TEXT BLOCK
********************
[antlr-interest] Multiple-target parsers, and extending without overriding

Tue Jan 4 12:33:28 PST 2011

Hi-

I'm new to ANTLR, and I'm trying to evaluate its suitability for a project
I'm working on. I'd appreciate help with a few questions:

- What is the status of C++ support? The wiki indicates that C++ support is
coming "later in 2008", but this is obviously out of date.

- One goal of the project is to provide cross-platform parsing and unparsing
support, i.e. to generate parsers and unparsers in multiple target languages
(primarily C++ and Java) from a single representation of the grammar. As far
as I can see, the only way to accomplish this in ANTLR is to provide a
grammar with AST output type which uses only rewrite rules and AST operators
(and, for unparsing, a tree grammar with template output type), with no
target-language code at all. However, I'm not sure this is feasible; many
ANTLR features (e.g. attributes and predicates, custom error handling) and
techniques (e.g. implementing case insensitivity or keywords-as-identifiers)
require use of a specific target language. Is this approach workable? Are
there better options I'm overlooking?
********************
WORK INSTRUCTIONS
List every ANTLR feature and every technique that the message on multiple-target parsers names in parentheses as requiring use of a specific target language.

STORED DATA
********************
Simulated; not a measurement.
{"formula": "AuIrS2", "space_group": "R-3m", "property": "relaxed structure and formation energy", "method": {"name": "r²SCAN", "program": "dft", "known_error": "On compounds other than oxides and halides in our tests, it missed measured formation enthalpies by 0.06 eV per atom and volumes by 1.6% on average. Its competing phases and elements may have used any of our builds. Put on one zero, their energies agreed within 0.13 meV per atom in nine of ten, but about one magnetic run in fifty ended in another state."}, "notes": ["A learned potential took the relaxation's first steps, and DFT finished it. No distortion of lower symmetry was looked for, except any that an order of spins or orbitals brings, so the crystal may be unstable against one.", "The values with spin–orbit coupling rest on a further run, with no atom moved. All the others leave it out.", "The hull is built from a list of measured and predicted phases of these elements, in the same method. Most of those were relaxed by a learned potential and then loosely by DFT, which in a few left the potential's cell as it was.", "In our tests the cohesive energies of 22 transition metals missed by 0.4 eV per atom on average, and a compound carries its elements' errors in proportion.", "The formation energy is relative to fcc Au, fcc Ir and orthorhombic S₈.", "Our list of phases has no other structure of this formula, so none was compared.", "The gap in r²SCAN is typically 20 to 30% too narrow, by our tests."], "structure": {"cell": {"a": 3.582, "c": 20.759}, "sites": [["Au", "3a", 0, 0, 0], ["Ir", "3b", 0, 0, 0.5], ["S", "6c", 0, 0, 0.1109]], "relaxed_in": "r²SCAN", "before_relaxation": {"source": "a calculated one from the Open Quantum Materials Database", "space_group": "R-3m", "cell": {"a": 3.612, "c": 20.84}, "sites": [["Au", "3a", 0, 0, 0], ["Ir", "3b", 0, 0, 0.5], ["S", "6c", 0, 0, 0.1116]]}}, "values": {"formation_energy_eV_per_atom": -0.438, "energy_above_hull_meV_per_atom": 0, "cohesive_energy_eV_per_atom": 4.55, "band_gap_eV": 1.3, "gap_is_direct": false, "least_direct_gap_eV": 1.66, "density_g_per_cm3": 9.79, "volume_Å3_per_atom": 19.22, "magnetic_order": "none", "formation_energy_with_spin_orbit_eV_per_atom": -0.431, "band_gap_with_spin_orbit_eV": 1.31, "least_direct_gap_with_spin_orbit_eV": 1.67, "dimensions_of_bonding": 3, "is_polar": false, "nearest_neighbours_Å": {"Au–S": 2.3, "Ir–S": 2.37}, "neighbours": {"Au": "2 S at 2.30 Å (180° apart)", "Ir": "6 S at 2.37 Å [IrS₆ octahedron, angles 82 to 98°]", "S": "1 Au at 2.30 Å and 3 Ir at 2.37 Å"}, "shortest_distances_of_other_pairs_Å": {"Au–Au": 3.58, "Ir–Ir": 3.58}, "lowest_mixture_of_other_formulas": [{"formula": "IrS2", "space_group": "Pnma", "share_of_atoms": 0.75, "formation_energy_eV_per_atom": -0.52, "structure_is_from": "the Materials Project"}, {"formula": "Au", "share_of_atoms": 0.25}], "energy_above_that_mixture_meV_per_atom": -48}, "notes_on_the_results": {"notes": ["Through its 6 S, Ir shares edges with 6 Ir. That count leaves out Au.", "The relaxed crystal is itself among the listed phases, one from OQMD.", "No moments survive from a start with parallel spins.", "The band gap is indirect, from a point near k = (0, 0.17, 1.32) to a point near k = (0, 0.31, 0.86). The least direct gap lies at a point near k = (0, 0.26, 1). Here k is in the reciprocal axes of the conventional cell."]}, "run_times": {"relaxation_and_ground_state": ["The learned potential PET-MAD, first guess at the structure, which DFT may not use (4 atoms): 16 s on 4 vCPUs (Intel Xeon).", "r²SCAN single point, 3 runs (4 atoms): from 3 s (100 k-points) to 8 s (196 k-points, spin-polarised) on 4 vCPUs (AMD EPYC), summing to 17 s.", "r²SCAN relaxation (4 atoms, 196 k-points, 5 steps): 7 s on 4 vCPUs (Intel Xeon).", "r²SCAN single point with band energies, 3 runs (4 atoms, 196 k-points): from 6 s (bands at 61 k-points) to 7 s (bands at 96 k-points) on 4 vCPUs, summing to 19 s.", "r²SCAN+SOC single point with band energies (4 atoms, 100 k-points, bands at 13 k-points): 7 s on 4 vCPUs (AMD EPYC).", "Together these used 4.4 vCPU-minutes."]}}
********************
SOLUTION TO THIS PROBLEM
The features named are attributes, predicates and custom error handling. The techniques named are implementing case insensitivity and implementing keywords-as-identifiers.